Chip’s 2019 complaint

“In 2019, Chip filed a three-count complaint against Eleanor alleging that she procured certain ‘gifts’ through undue influence or fraud perpetrated against their parents. As in Hunter I, Count I sought a declaratory judgment that litigating Chip’s claims – set forth in Counts II and III – would not trigger the no-contest provision.

“‘If, and only if’ the trial court determined that his claims would not trigger the no-contest provisions, then Chip asked the court to proceed to the merits of Counts II and III.

“As for the merits of those claims, Chip alleged that the parents’ gifts orchestrated by Eleanor ‘substantially depleted’ Charles and Theresa’s estates. …

“Eleanor filed a counterclaim alleging that the purported gifts listed in Chip’s complaint were discretionary distributions made by her in her capacity as trustee, rather than gifts directed by her parents themselves.

“She claimed that, by seeking to set aside those discretionary distributions, Chip had triggered the no-contest clause. …

“Following closing arguments, the trial court ruled that the claims made in Chip’s complaint did not run afoul of the no-contest clause.’

Eleanor appealed.

Justiciable controversy

“Eleanor argues that Chip failed to prove an actual, justiciable controversy between the parties on Count I because he did not establish that Eleanor had threatened that Chip’s advancing the claims made in Counts II and III would trigger the no-contest provision.”

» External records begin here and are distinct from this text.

| formula | theory | electron barrier [eV] |
|---|---|---|
| CoAl(110)/CaF2(110) stack | ML-r²SCAN+rVV10 with HSE06 band edges | 3.82 |
| CuZn(110) on YAlO3(010) (orthorhombic perovskite structure) | ML-r²SCAN+rVV10 with HSE06 band edges | 3.85 |
| Au(001)/BaSO4(001) stack | ML-r²SCAN+rVV10 with HSE06 band edges | 4.77 |
| TiN(001)/CaWO4(001) stack | ML-r²SCAN+rVV10 with HSE06 band edges | 0.58 |
| Ni(111) on Li3PO4(110) (lithiophosphate structure) | ML-r²SCAN+rVV10 with HSE06 band edges | 4.69 |
| AgMg(110)/LiYF4(112) stack | ML-r²SCAN+rVV10 with HSE06 band edges | 3.00 |
| Al3Sc(111)/YF3(010) stack | ML-r²SCAN+rVV10 with HSE06 band edges | 3.18 |
| Ga(010)/YAlO3(100) stack | ML-r²SCAN+rVV10 with HSE06 band edges | 3.08 |
| Ni(111)/Ta2O5(110) stack | ML-r²SCAN+rVV10 with HSE06 band edges | 1.87 |
| Sr(111)/BaO-terminated BaTiO3(001) stack | ML-r²SCAN+rVV10 with HSE06 band edges | 0.09 |
| Pt3Sn(111)/polar orthorhombic hafnia-structured ZrO2(100) stack | ML-r²SCAN+rVV10 with HSE06 band edges | 1.85 |
| Ag(111)/AlN(10−10) stack | ML-r²SCAN+rVV10 with HSE06 band edges | 3.18 |
| Co(0001)/Zr-terminated SrZrO3(010) stack | ML-r²SCAN+rVV10 with HSE06 band edges | 2.08 |
| Cr(110)/Al2SiO5(101) stack | ML-r²SCAN+rVV10 with HSE06 band edges | 2.60 |
| CoAl(110)/GaN(11−20) stack | ML-r²SCAN+rVV10 with HSE06 band edges | 1.21 |
| Fe(110) on Sc2Si2O7(110) (thortveitite structure) | ML-r²SCAN+rVV10 with HSE06 band edges | 1.82 |
| Al3Sc(111)/Sr-terminated SrHfO3(101) stack | ML-r²SCAN+rVV10 with HSE06 band edges | 1.65 |
| Rh(001)/MgAl2O4(001) stack | ML-r²SCAN+rVV10 with HSE06 band edges | 3.58 |
| Pt3Sn(111)/Y2Si2O7(110) stack | ML-r²SCAN+rVV10 with HSE06 band edges | 3.16 |
| Os(0001)/ZrSiO4(101) stack | ML-r²SCAN+rVV10 with HSE06 band edges | 3.28 |
| Cu3Au(111)/LaGaO3(100) stack | ML-r²SCAN+rVV10 with HSE06 band edges | 2.19 |
| W(110)/SrO(001) stack | ML-r²SCAN+rVV10 with HSE06 band edges | 1.49 |
| Pd(001) on HfGeO4(001) (scheelite structure) | ML-r²SCAN+rVV10 with HSE06 band edges | 2.32 |
| Ta(110)/α-silicon nitride-structured Si3N4(0001) stack | ML-r²SCAN+rVV10 with HSE06 band edges | 3.62 |
| V(110)/HfSiO4(100) stack | ML-r²SCAN+rVV10 with HSE06 band edges | 2.39 |
| Cd(0001) on Ca-ended CaZrO3(010) (orthorhombic perovskite structure) | ML-r²SCAN+rVV10 with HSE06 band edges | 2.12 |
| Hf(0001)/LiNbO3(11−20) stack | ML-r²SCAN+rVV10 with HSE06 band edges | 0.67 |
| Ru(0001)/SnO2(110) stack | ML-r²SCAN+rVV10 with HSE06 band edges | 0.03 |
| Na(110)/Ca-terminated CaSnO3(010) stack | ML-r²SCAN+rVV10 with HSE06 band edges | 0.20 |
| Re(0001)/polar orthorhombic hafnia-structured HfO2(210) stack | ML-r²SCAN+rVV10 with HSE06 band edges | 2.53 |
| Fe(110)/Si2N2O(110) stack | ML-r²SCAN+rVV10 with HSE06 band edges | 3.89 |
| Ru(0001)/BeAl2O4(100) stack | ML-r²SCAN+rVV10 with HSE06 band edges | 5.27 |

{"compound": "monolayer HfS2/Al (111) interface", "method": "ML-r²SCAN+rVV10", "rigid work of separation [J/m²]": 0.51}
{"compound": "monolayer InSe on Ca2N", "method": "ML-r²SCAN+rVV10", "rigid work of separation [J/m²]": 2.38}
{"compound": "monolayer ZrS3/Ti2CCl2 interface", "method": "ML-r²SCAN+rVV10", "rigid work of separation [J/m²]": 0.28}
{"compound": "monolayer Sb2Te3/Sb (01-12) interface", "method": "ML-r²SCAN+rVV10", "rigid work of separation [J/m²]": 0.37}
{"compound": "monolayer ZrS2/Ni (100) interface", "method": "ML-r²SCAN+rVV10", "rigid work of separation [J/m²]": 2.08}
{"compound": "monolayer BiOCl/RhTe2 interface", "method": "ML-r²SCAN+rVV10", "rigid work of separation [J/m²]": 0.23}
{"compound": "monolayer MoSSe (Se side down) on Rh(111)", "method": "ML-r²SCAN+rVV10", "rigid work of separation [J/m²]": 1.40}
{"compound": "monolayer PtSe2/Rh (111) interface", "method": "ML-r²SCAN+rVV10", "rigid work of separation [J/m²]": 1.84}
{"compound": "monolayer HfSe2 on Mg(10-10)", "method": "ML-r²SCAN+rVV10", "rigid work of separation [J/m²]": 0.64}
{"compound": "monolayer ZrSe2 on TiN(100)", "method": "ML-r²SCAN+rVV10", "rigid work of separation [J/m²]": 1.00}
{"compound": "monolayer TiS3/Os (0001) interface", "method": "ML-r²SCAN+rVV10", "rigid work of separation [J/m²]": 2.99}
{"compound": "monolayer SnO/Pt3Sn (111) interface", "method": "ML-r²SCAN+rVV10", "rigid work of separation [J/m²]": 1.92}
{"compound": "monolayer MoSSe (S side down)/Pb (100) interface", "method": "ML-r²SCAN+rVV10", "rigid work of separation [J/m²]": 0.42}
{"compound": "monolayer BiOBr/As (01-12) interface", "method": "ML-r²SCAN+rVV10", "rigid work of separation [J/m²]": 0.27}
{"compound": "monolayer SnSe2/Rh (111) interface", "method": "ML-r²SCAN+rVV10", "rigid work of separation [J/m²]": 3.25}
{"compound": "monolayer MoSi2N4/Td-MoTe2 interface", "method": "ML-r²SCAN+rVV10", "rigid work of separation [J/m²]": 0.27}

Chip’s claims were “not speculative or ‘imaginary,’ but ‘actual and material.’…

“Chip claimed – and Eleanor did not deny – that Eleanor had tried to use the no-contest clause to disinherit Chip no fewer than three times before he filed the 2019 complaint. …

“[W]e find on these facts that an ‘actual controversy’ existed between Chip and Eleanor as to whether Chip’s proceeding on Counts II and III would violate the no-contest clause. His request for a declaratory judgment was therefore justiciable.”

Declaratory judgment

“We disagree with Eleanor that Chip was required to present evidence in support of the allegations in the complaint in order to obtain a declaratory judgment that those allegations, if true, would not violate the no-contest provision.

“Chip’s Exhibit 1 provided the trial court with sufficient information to rule on Count I. To determine whether the complaint, on its face, violated the no-contest clause, the trial court needed only to compare the two documents. Chip provided both, satisfying his burden of production. …

“As Chip acknowledged at oral argument, the declaratory judgment he obtained does not shield him if he otherwise violates the no-contest clause while litigating Counts II and III.

“The trial court’s declaratory judgment was limited in scope to the allegations on the face of the complaint. The trial court ruled that those claims, if established, would not violate the no-contest provision.

“Chip proceeds at his peril if, while litigating those claims on remand, he makes additional arguments or claims beyond those contained in the complaint that violate the no-contest provision. …

“Finally, we disagree with Eleanor that Chip’s lawsuit amounted to ‘improper procedural fencing because it deprived [her] of the opportunity to prosecute her Counterclaim.’ …

“It was not ‘procedural fencing’ for Chip to seek a declaratory judgment that the complaint, as framed, would not trigger the no-contest clause.

“Rather, Chip and the trial court simply abided by the alternative-pleading model expressly approved in Hunter I[.]”

Affirmed and remanded.

Hunter v. Hunter Jr., et al., Record No. 0555-22-1, May 2, 2023. CAV (published opinion) (Raphael). From the Circuit Court of the City of Williamsburg and County of James City (Maxfield). George H. Bowles for appellant. William W. Sleeth III for appellees. Christina Shelton for appellee City of Williamsburg. VLW 023-7-156, 12 pp.